Europe invested a total of € 51.2 billion in wind energy in 2017. The development of new farms accounted for € 22.3 billion of this. This is according to WindEurope’s ‘Financing and Investment Trends’ report.
The rest of the investment went on the refinancing of existing wind farms, the acquisition of projects and of companies involved in wind and on public market fundraising. The total investment figure was 9% up on 2016. The € 22 billion invested in new wind farms was down on the € 28 billion invested in 2016. But it covered more capacity - 11.5GW compared to 10.3GW - reflecting the falling costs of wind energy. wind energy accounted for half of all power sector investments in 2017.

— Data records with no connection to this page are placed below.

DFT results

r²SCAN gives PtAuGa2 intermetallic (space group C2/m) an average volume per atom of 17.9 Å³/atom.
r²SCAN gives Rb4CuGe2O7 (space group P-1) an average volume per atom of 19.7 Å³/atom.
r²SCAN predicts that La6Co3Ge (lanthanum cobalt germanide) (space group P21/m) has an average volume per atom of 27.2 Å³/atom.
r²SCAN gives Ni2Cu3Zn4 intermetallic (space group C2/m) an average volume per atom of 11.9 Å³/atom.
r²SCAN predicts that MnP-type RhSi has an average volume per atom of 13.7 Å³/atom. Measurements on RhSi (P21/c) find a volume of 13.04 Å³/atom (diffraction).
r²SCAN predicts that MgPd5Al (space group P4/mmm) has an average volume per atom of 15.7 Å³/atom.
r²SCAN predicts that Ca2AuGe2Si (space group Fmmm) has an average volume per atom of 22.1 Å³/atom.
r²SCAN predicts that Y6MgRh2 intermetallic (space group Immm) has an average volume per atom of 26.5 Å³/atom.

Simulation summary

crystal & symmetry & method & remark & calculated band gap [eV] & experiment \\
\hline
ScP5 & P21/m & HSE & - & 0.78 & - \\
CsAuBrCl$_2$ & No. 123 & HSE & - & 0.63 & - \\
LiYF$_4$ & No. 88 & HSE & - & 10.41 & band gap 10.48 eV \\
Li$_3$VS$_4$ & No. 121 & HSE & - & 2.63 & - \\
VBr$_3$ & No. 2 & HSE & - & 2.30 & - \\
KIrCl$_2$F$_4$ & No. 15 & r²SCAN & - & 0.32 & - \\
wolframite-type InNbO$_4$ & - & HSE & - & 4.81 & - \\
BaHPO$_4$·H$_2$O & No. 1 & HSE & - & 7.17 & - \\
ReP$_2$O$_7$ & No. 58 & r²SCAN & - & 1.93 & - \\
Rb$_5$NaSe$_3$ & No. 38 & HSE & - & 2.63 & - \\
NaHS & No. 44 & HSE & - & 4.39 & - \\
NdLi8C & I4/mmm, No. 139 & r2SCAN+rVV10 & 4f levels left out & 0.00 & - \\
PdPtI4 & R32 & HSE06+D3 & - & 0.57 & - \\
Nb$_5$Ga$_{13}$ & No. 65 & GGA-PBE & - & 0.00 & - \\
PbCu2O4 & I41/a & r2SCANh & - & 0.54 & - \\
Cs$_5$Pb$_3$F$_{15}$ & No. 160 & HSE & - & 2.77 & - \\
CsAlH$_2$ & No. 63 & HSE & - & 1.40 & - \\
Sc$_3$Au$_4$Zn$_2$ & No. 38 & r²SCAN & - & 0.00 & - \\
Fr2Zn3S4 & Ibam & HSE & - & 3.53 & - \\
danburite (CaSi$_2$B$_2$O$_8$) & - & DD-r2SCANH & - & 9.90 & - \\
LiCoCl2 & R-3m & HSE & - & 3.32 & - \\
HfSi & No. 221 & GGA-PBE & - & 0.00 & - \\
ThAlGe & No. 109 & r²SCAN & - & 0.00 & - \\
TlAgF$_3$ & No. 140 & HSE & - & 0.00 & - \\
First-principles data

## ordered Mg$_{0.25}$Zn$_{0.75}$O (11-20) surface [No. 156], 6.5 Å film
PBE+D3(BJ) results
remark: doubtful: it includes the strain energy of another functional's geometry
E$_{surf}$: 1.53 J/m2

## Al1 Li1 O2 [No. 92], nitrogen at the oxygen position, 12.5% N
mBJ results
cell spin magnetic moment: 1 μ_B
maximum site-projected spin moment: 0.561 μ_B

## In3 N1 P2 (11-20) surface [No. 156], 5.9 Å film
HSE06 results
calculated minimum direct band gap: 1.588 eV

## Au1 Rb1 S1 (100) surface [No. 63], 9.9 Å film
PW91 results
CBM depth below vacuum: 2.25 eV

## Bi4 S6 Sb4 Se1 Te5 [No. 6]
MACE-MPA-0+D3(BJ) (machine-learned potential) results
formation energy per atom: -0.33 eV per atom

## Mg3ZnO4 [Pm-3m]
r2SCAN results
atomic volume: 9.4 Å³ per atom

## As1 Ga2 In2 N3 [No. 42]
PET-OMAD-S (machine-learned potential) results
atomic volume: 15.8 Å³ per atom

## Al1 In1 O3 (11-20) surface [No. 160], 6.5 Å film
PBEsol results
calculated minimum direct band gap: 1.691 eV

## Co1 Si1 V1 (110) surface [No. 216], 7.6 Å film
LDA results
workfunction: 4.69 eV

## Hf1 O4 Sn1 [No. 88]
r2SCAN results
largest normal-mode wavenumber at the simulation cell's Brillouin-zone center: 737.3 cm⁻¹

## SnSiO4 [Pmn21], (100) surface, 7.4 Å film
PBEsol results
calculated minimum direct band gap: 0.569 eV

## Pt2Mo-type VNi$_2$
LDA results
atomic volume: 10.7 Å³ per atom
experimental value: volume 11.57 Å³/atom (diffraction)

The maturity of the wind energy sector and the competitive pressure of auctions is changing the way wind projects are financed. Power producers still carry projects on balance sheet through Final Investment Decision (FID). But refinancing and the sale of minority stakes in projects are coming in much earlier in the process.
And more investors are entering projects as equity partners, particularly from the financial services industry. These partnerships allow power producers to ‘recycle’ capital to finance new wind farms. A healthy pipeline of projects is diversifying the pool of investors: 82 lenders were active in 2017, including multilateral financial institutions, export credit agencies and commercial banks from both Europe and Asia.
Green bonds are emerging as an alternative source of debt. This is also helping risk-averse institutional investors to access the wind sector. Green bonds raised € 17.5 billion in 2017, the highest rate of issuance in the last five years. € 8.5 billion were in corporate renewables portfolios, € 7 billion in wind energy and € 1.9 billion in transmission lines.
20 European countries made investments in wind in 2017 compared to 16 in 2016 - though Germany and the UK accounted for half of all new FIDs. Investments in Southern and Eastern Europe remain low, representing just 16% of the total new assets financed in Europe (€ 3.5 billion).